Works only on Directed Acyclic Graphs.

Example §

You’re given a list of jobs that need to be completed. You’re also given a list of dependencies, where each job in the list is a dependency of the next job.

Return a list of jobs in a valid order (there may be more than one).

jobs = [1, 2, 3, 4]
deps = [[1, 2], [1, 3], [3, 2], [4, 2], [4, 3]]
 
output = [1, 4, 3, 2] or [4, 1, 3, 2]

This can be represented as a graph:

graph LR
	1 --> 2
	4 --> 2
	4 --> 3
	1 --> 3
	3 --> 2

Notice how 1 and 4 have no dependencies - they can be safely added to the list first.
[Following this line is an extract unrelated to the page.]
With transition-state theory on rev-vdW-DF2//r²SCAN+rVV10, we obtain for bis(ethylcyclopentadienyl)ruthenium adsorbed on a full inhibitor layer of CF3COOH (bound by CF3COOH → C2O2F3* + ½ H2; 6.3 per nm²), less one molecule per cell, on clean Ru(0001) (1.57 nm² cell, gas at 10 Pa) (remark: not checked against measurements; the inhibitors move aside, over an unknown barrier; with estimated vibrations) a base-10 logarithm of the equilibrium fractional coverage of the intact adsorbate at 250 °C, without reactions of -7.1. With transition-state theory on r²SCAN+rVV10, we obtain for tetraisopropoxohafnium adsorbed on a full inhibitor layer of acetylacetone (enol) (bound by Hacac + NH2* → C5H7O2* + NH3; 3.4 per nm²) on amorphous Si3N4 with 4.3 NH2 and 4.3 NH per nm² (1.16 nm² cell, gas at 10 Pa) (remark: not checked against measurements; crowded by its periodic images; one patch of a glass that a learned potential made; the slab has a lower form; with estimated vibrations) a base-10 logarithm of the equilibrium fractional coverage of the intact adsorbate at 250 °C, without reactions of -5.5. With transition-state theory on optB88-vdW//r²SCAN+rVV10, we obtain for HfCl4 adsorbed on α-cristobalite SiO₂(101) with a surface NH₂ density of 4.9 nm⁻² (1.63 nm² cell, gas at 10 Pa) (remark: not checked against measurements; the slab has a lower form; the surface is metastable, as it has a lower form) a base-10 logarithm of the equilibrium fractional coverage of the intact adsorbate at 250 °C, without reactions of 0.0. With transition-state theory on r²SCAN+rVV10, we obtain for SiH2I2 adsorbed on a full inhibitor layer of butanethiol (bound by BuSH → C4H9S* + ½ H2; 5.6 per nm²) on bare TiN(100) (1.78 nm² cell, gas at 10 Pa) (remark: not checked against measurements; the reference layer relaxed to a lower form; with estimated vibrations) a base-10 logarithm of the equilibrium fractional coverage of the intact adsorbate at 400 °C, without reactions of -11.7. With transition-state theory on rev-vdW-DF2//r²SCAN+rVV10, we obtain for SiH2I2 adsorbed on a full inhibitor layer of (dimethylamino)trimethylsilane (bound by SiMe3(NMe2) → SiC5H14N* + ½ H2; 2.0 per nm²), less one molecule per cell, on bare W(110) (1.48 nm² cell, gas at 10 Pa) (remark: not checked against measurements; with estimated vibrations) a base-10 logarithm of the equilibrium fractional coverage of the intact adsorbate at 400 °C, without reactions of 0.0. With transition-state theory on optB88-vdW//r²SCAN+rVV10, we obtain for pyrrole adsorbed on a-HfO₂ (6.7 OH/nm²) (1.19 nm² cell, gas at 10 Pa) (remark: not checked against measurements; one patch of a glass that a learned potential made) a base-10 logarithm of the equilibrium fractional coverage of the intact adsorbate at 250 °C, without reactions of -4.8. Calculations on tricarbonyl(trimethylenemethane)ruthenium adsorbed on a full inhibitor layer of 1-octanethiol (bound by OctSH → C8H17S* + ½ H2; 6.1 per nm²), less one molecule per cell, on clean Cu(111) (1.48 nm² cell, gas at 10 Pa) with transition-state theory on r²SCAN+rVV10 (remark: not checked against measurements; with estimated vibrations) yield a base-10 logarithm of the equilibrium fractional coverage of the intact adsorbate at 250 °C, without reactions of -8.8. Calculations on MoCl5 adsorbed on a full inhibitor layer of 1-octanethiol (bound by OctSH → C8H17S* + ½ H2; 5.9 per nm²) on bare Mo(110) (1.54 nm² cell, gas at 10 Pa) with transition-state theory on rev-vdW-DF2//r²SCAN+rVV10 (remark: not checked against measurements; the adsorbed precursor is ionized, so this holds only at about one per cell; with estimated vibrations) yield a base-10 logarithm of the equilibrium fractional coverage of the intact adsorbate at 400 °C, without reactions of -6.3. Calculations on W(CO)6 adsorbed on a full inhibitor layer of (dimethylamino)trimethylsilane (bound by SiMe3(NMe2) + H* → SiC3H9* + C2H7N; 2.7 per nm²) on amorphous Al2O3 with 7.2 OH per nm² (1.11 nm² cell, gas at 10 Pa) with transition-state theory on r²SCAN+rVV10 (remark: not checked against measurements; one patch of a glass that a learned potential made; the slab has a lower form; with estimated vibrations) yield a base-10 logarithm of the equilibrium fractional coverage of the intact adsorbate at 250 °C, without reactions of -7.4.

Solution - $O(j+d)$, e.g. $O(v+e)$ §

1. Iterate over all the edges in the input and create an adjacency list and also a map of node v/s in-degree.
2. Initialize a queue, Q to keep a track of all the nodes in the graph with 0 in-degree.
3. Add all the nodes with 0 in-degree to Q.
4. The following steps are to be done until the Q becomes empty.
   1. Pop a node from the Q. Let’s call this node, N.
   2. For all the neighbors of this node, N, reduce their in-degree by 1. If any of the nodes’ in-degree reaches 0, add it to the Q.
   3. Add the node N to the list maintaining topologically sorted order.
   4. Continue from step 4.1.

fun findOrder(numCourses: Int, prerequisites: Array<IntArray>): IntArray {
 
    val adjacencyList = mutableMapOf<Int, MutableList<Int>>()
    val inDegree = IntArray(numCourses) { 0 }
    val topologicalOrder = IntArray(numCourses) { 0 }
 
    prerequisites.forEach { prerequisite ->
        val destination = prerequisite[0]
        val source = prerequisite[1]
 
        val list = adjacencyList.getOrDefault(source, mutableListOf())
        list.add(destination)
        adjacencyList[source] = list
 
        inDegree[destination] += 1
    }
 
    val queue = LinkedList<Int>()
 
    for (index in 0 until numCourses) {
        if (inDegree[index] == 0) {
            queue.add(index)
        }
    }
 
    var i = 0
    while (queue.isNotEmpty()) {
        val node = queue.remove()
        topologicalOrder[i++] = node
 
        if (adjacencyList.contains(node)) {
            adjacencyList[node]!!.forEach { neighbour ->
                inDegree[neighbour] -= 1
 
                if (inDegree[neighbour] == 0) {
                    queue.add(neighbour)
                }
            }
        }
    }
 
    return when (i) {
        numCourses -> topologicalOrder
        else -> intArrayOf()
    }
}